**TEXT UNDER STUDY**
--- START ---
|
25. Behold, then, why the Son of God was sent; nay, rather
behold what it is for the Son of God to be sent. Whatever things
they were which were wrought in time, with a view to produce faith,
whereby we might be cleansed so as to contemplate truth, in things that
have a beginning, which have been put forth from eternity, and are
referred back to eternity: these were either testimonies of this
mission, or they were the mission itself of the Son of God. But
some of these testimonies announced Him beforehand as to come, some
testified that He had come already. For that He was made a creature
by whom the whole creation was made, must needs find a witness in the
whole creation.
For except one were preached by the sending of many [witnesses] one
would not be bound to, the sending away of many. And unless there
were such testimonies as should seem to be great to those who are
lowly, it would not be believed, that He being great should make men
great, who as lowly was sent to the lowly.
--- END ---
Using the passage on the sending of the Son of God, answer these questions briefly.
(a) With a view to producing what were the things "wrought in time"?
(b) Some testimonies announced the Son of God beforehand as to come; what did others testify?
(c) To whom should the testimonies seem to be great?

**INFORMATION GIVEN**
--- START ---
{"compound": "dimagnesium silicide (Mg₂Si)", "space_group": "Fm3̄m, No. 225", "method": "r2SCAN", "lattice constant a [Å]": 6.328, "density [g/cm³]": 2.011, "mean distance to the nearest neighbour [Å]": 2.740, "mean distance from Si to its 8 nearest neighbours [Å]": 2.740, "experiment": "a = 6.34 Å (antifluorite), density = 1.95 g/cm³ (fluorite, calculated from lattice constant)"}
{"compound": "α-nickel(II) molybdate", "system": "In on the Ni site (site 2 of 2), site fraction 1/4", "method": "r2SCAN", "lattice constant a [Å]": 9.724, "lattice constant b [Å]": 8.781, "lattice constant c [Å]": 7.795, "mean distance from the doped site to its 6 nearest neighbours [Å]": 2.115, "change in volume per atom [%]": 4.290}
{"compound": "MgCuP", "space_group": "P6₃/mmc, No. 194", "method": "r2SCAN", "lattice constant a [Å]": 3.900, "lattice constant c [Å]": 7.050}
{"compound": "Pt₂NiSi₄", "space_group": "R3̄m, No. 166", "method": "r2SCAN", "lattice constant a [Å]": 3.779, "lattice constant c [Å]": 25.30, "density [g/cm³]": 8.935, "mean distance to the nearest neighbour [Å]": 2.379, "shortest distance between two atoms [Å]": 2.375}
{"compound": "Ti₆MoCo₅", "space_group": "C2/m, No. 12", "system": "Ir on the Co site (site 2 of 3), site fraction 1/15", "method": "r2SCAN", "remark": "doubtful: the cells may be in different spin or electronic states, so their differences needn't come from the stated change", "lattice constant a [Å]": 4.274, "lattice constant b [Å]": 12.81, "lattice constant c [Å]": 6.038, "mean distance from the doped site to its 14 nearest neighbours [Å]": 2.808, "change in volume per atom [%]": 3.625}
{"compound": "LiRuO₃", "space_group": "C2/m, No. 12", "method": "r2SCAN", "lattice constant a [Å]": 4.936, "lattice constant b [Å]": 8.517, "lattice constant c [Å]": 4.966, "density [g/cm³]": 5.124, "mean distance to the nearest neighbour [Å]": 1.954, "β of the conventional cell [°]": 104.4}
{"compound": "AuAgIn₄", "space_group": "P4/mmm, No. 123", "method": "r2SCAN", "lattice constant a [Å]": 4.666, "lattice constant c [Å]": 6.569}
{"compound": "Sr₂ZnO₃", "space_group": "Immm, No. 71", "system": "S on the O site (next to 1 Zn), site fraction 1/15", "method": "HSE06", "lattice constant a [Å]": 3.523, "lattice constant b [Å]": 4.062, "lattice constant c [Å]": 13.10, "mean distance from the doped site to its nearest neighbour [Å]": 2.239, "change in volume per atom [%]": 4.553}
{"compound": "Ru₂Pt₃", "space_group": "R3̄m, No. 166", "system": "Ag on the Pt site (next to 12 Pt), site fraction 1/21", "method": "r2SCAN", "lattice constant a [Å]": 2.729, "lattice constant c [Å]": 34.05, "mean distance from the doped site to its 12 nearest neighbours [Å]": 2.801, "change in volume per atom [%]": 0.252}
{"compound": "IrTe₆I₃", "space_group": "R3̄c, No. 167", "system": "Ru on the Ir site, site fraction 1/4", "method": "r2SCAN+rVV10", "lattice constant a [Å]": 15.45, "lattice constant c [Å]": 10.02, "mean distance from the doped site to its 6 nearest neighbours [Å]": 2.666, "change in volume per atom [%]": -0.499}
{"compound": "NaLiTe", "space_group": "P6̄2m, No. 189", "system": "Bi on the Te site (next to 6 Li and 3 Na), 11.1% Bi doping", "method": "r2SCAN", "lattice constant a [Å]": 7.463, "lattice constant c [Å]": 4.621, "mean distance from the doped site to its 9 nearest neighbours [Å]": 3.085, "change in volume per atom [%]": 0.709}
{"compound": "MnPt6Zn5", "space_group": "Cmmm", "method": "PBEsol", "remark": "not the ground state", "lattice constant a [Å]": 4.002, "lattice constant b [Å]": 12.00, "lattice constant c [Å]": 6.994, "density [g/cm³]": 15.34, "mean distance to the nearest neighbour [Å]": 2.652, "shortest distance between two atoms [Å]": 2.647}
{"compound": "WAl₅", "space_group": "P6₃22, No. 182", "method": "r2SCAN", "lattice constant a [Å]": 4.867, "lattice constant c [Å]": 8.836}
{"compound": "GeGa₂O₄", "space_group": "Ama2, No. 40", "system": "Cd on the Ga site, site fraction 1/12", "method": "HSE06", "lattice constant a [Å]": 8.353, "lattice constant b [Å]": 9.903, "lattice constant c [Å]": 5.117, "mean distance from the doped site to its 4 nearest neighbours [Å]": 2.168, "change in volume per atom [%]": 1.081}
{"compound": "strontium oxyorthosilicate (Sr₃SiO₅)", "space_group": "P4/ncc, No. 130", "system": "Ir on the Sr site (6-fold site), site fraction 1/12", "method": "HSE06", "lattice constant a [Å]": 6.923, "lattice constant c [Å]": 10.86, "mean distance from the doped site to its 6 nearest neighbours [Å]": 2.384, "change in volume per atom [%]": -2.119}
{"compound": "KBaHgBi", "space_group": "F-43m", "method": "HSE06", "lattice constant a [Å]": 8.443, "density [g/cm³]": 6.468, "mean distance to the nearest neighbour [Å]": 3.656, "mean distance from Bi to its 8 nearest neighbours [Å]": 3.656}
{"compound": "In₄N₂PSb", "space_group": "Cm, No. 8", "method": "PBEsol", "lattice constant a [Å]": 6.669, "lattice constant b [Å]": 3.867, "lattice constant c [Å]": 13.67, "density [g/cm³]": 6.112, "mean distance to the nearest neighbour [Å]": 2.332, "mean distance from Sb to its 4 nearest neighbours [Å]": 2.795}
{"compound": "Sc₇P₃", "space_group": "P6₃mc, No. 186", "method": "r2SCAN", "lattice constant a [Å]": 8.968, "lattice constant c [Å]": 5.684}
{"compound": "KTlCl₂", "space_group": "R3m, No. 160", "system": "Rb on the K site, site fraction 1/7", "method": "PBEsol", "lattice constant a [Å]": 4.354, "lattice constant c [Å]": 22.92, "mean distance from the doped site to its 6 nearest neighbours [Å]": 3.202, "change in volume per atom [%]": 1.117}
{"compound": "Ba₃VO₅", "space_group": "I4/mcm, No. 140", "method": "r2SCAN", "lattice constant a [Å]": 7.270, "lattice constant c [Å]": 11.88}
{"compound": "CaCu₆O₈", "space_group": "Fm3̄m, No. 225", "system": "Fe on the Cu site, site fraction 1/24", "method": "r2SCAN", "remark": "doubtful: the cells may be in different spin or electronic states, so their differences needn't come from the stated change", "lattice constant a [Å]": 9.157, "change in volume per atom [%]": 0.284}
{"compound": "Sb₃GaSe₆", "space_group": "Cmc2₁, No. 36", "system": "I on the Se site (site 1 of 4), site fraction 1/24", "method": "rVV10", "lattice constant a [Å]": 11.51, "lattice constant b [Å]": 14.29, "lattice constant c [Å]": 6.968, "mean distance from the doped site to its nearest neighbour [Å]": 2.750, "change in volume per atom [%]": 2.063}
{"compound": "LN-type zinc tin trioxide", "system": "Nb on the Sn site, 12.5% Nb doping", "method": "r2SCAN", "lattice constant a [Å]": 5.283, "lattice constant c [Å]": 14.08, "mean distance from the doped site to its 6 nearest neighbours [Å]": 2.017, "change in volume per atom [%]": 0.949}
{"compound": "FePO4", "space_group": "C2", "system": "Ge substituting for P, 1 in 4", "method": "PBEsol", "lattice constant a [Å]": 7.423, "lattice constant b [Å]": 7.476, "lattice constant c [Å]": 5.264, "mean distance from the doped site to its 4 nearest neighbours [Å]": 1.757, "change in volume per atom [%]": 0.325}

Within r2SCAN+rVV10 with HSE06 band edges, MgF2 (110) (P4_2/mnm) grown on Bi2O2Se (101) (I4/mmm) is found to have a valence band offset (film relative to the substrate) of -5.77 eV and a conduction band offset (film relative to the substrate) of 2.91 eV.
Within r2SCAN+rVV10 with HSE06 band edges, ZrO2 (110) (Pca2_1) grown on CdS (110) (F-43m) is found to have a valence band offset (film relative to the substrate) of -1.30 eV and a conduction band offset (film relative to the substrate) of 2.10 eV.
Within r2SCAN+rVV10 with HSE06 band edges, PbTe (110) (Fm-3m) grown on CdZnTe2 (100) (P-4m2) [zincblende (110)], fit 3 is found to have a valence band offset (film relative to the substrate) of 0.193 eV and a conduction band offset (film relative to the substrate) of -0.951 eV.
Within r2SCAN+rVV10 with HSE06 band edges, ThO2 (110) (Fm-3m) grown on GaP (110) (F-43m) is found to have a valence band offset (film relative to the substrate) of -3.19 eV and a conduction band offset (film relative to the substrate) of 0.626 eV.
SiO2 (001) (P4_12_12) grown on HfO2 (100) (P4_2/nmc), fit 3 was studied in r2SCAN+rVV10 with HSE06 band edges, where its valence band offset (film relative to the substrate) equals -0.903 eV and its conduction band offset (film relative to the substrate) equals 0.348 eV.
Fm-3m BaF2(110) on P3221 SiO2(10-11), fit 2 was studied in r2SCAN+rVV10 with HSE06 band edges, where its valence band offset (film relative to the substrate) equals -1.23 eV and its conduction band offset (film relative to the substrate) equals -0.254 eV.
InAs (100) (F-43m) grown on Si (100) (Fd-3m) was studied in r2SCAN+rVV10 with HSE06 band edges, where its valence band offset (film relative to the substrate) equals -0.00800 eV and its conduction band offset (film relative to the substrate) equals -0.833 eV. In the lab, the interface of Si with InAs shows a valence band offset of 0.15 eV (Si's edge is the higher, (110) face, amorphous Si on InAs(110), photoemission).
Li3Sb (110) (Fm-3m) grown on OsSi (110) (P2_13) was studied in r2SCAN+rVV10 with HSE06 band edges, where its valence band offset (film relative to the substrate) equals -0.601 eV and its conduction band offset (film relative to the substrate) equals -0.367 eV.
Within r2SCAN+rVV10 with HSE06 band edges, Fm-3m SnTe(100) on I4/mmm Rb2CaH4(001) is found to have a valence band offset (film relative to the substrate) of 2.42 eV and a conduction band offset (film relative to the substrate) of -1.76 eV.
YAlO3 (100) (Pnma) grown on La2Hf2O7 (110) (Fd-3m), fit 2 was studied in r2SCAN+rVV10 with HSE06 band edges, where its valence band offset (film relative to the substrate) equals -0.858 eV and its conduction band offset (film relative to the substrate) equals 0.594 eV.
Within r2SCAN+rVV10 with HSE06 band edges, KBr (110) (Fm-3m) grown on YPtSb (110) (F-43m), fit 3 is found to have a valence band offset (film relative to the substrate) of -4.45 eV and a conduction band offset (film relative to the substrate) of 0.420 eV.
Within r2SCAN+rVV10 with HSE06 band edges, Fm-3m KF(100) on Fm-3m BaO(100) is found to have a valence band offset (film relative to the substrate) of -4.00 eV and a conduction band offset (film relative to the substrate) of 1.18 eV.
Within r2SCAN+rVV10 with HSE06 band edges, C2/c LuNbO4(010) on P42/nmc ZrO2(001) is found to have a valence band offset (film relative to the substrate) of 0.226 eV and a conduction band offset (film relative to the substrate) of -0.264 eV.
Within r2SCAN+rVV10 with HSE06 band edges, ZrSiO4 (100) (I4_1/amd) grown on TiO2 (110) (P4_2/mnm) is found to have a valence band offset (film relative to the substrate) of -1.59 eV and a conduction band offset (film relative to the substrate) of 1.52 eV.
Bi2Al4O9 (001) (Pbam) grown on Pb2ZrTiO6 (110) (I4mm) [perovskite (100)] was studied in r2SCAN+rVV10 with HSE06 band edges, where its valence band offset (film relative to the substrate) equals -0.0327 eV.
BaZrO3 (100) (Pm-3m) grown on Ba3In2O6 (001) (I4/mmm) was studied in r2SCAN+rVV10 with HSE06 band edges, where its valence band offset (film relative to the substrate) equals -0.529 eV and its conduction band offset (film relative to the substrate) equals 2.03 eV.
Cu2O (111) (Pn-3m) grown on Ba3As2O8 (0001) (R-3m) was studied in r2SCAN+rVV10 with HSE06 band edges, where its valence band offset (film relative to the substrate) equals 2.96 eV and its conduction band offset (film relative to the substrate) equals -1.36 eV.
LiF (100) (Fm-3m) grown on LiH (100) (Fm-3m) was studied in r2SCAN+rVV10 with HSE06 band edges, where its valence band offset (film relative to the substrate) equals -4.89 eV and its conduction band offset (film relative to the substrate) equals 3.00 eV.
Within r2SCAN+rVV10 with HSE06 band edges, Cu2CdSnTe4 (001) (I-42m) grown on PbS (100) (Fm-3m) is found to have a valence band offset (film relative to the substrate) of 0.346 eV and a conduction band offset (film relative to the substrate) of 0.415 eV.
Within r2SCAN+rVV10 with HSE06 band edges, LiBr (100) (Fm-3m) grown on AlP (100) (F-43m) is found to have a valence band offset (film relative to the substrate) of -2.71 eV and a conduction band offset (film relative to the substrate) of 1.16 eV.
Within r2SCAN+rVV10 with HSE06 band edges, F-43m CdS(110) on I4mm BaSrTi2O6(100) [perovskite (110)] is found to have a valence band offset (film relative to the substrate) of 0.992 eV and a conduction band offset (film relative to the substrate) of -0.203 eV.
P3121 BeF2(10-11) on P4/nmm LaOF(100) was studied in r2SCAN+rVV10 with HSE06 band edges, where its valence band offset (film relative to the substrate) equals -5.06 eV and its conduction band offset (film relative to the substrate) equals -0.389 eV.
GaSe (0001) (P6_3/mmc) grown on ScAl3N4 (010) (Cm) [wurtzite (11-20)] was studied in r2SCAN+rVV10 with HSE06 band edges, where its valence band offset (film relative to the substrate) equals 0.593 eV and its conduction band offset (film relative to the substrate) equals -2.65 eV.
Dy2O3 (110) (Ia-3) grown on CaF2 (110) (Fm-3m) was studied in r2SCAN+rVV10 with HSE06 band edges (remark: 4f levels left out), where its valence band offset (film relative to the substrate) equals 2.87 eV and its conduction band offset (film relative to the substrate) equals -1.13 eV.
--- END ---
**RESPONSE TO THIS EXERCISE**
(a) Faith.
(b) That He had come already.
(c) To those who are lowly.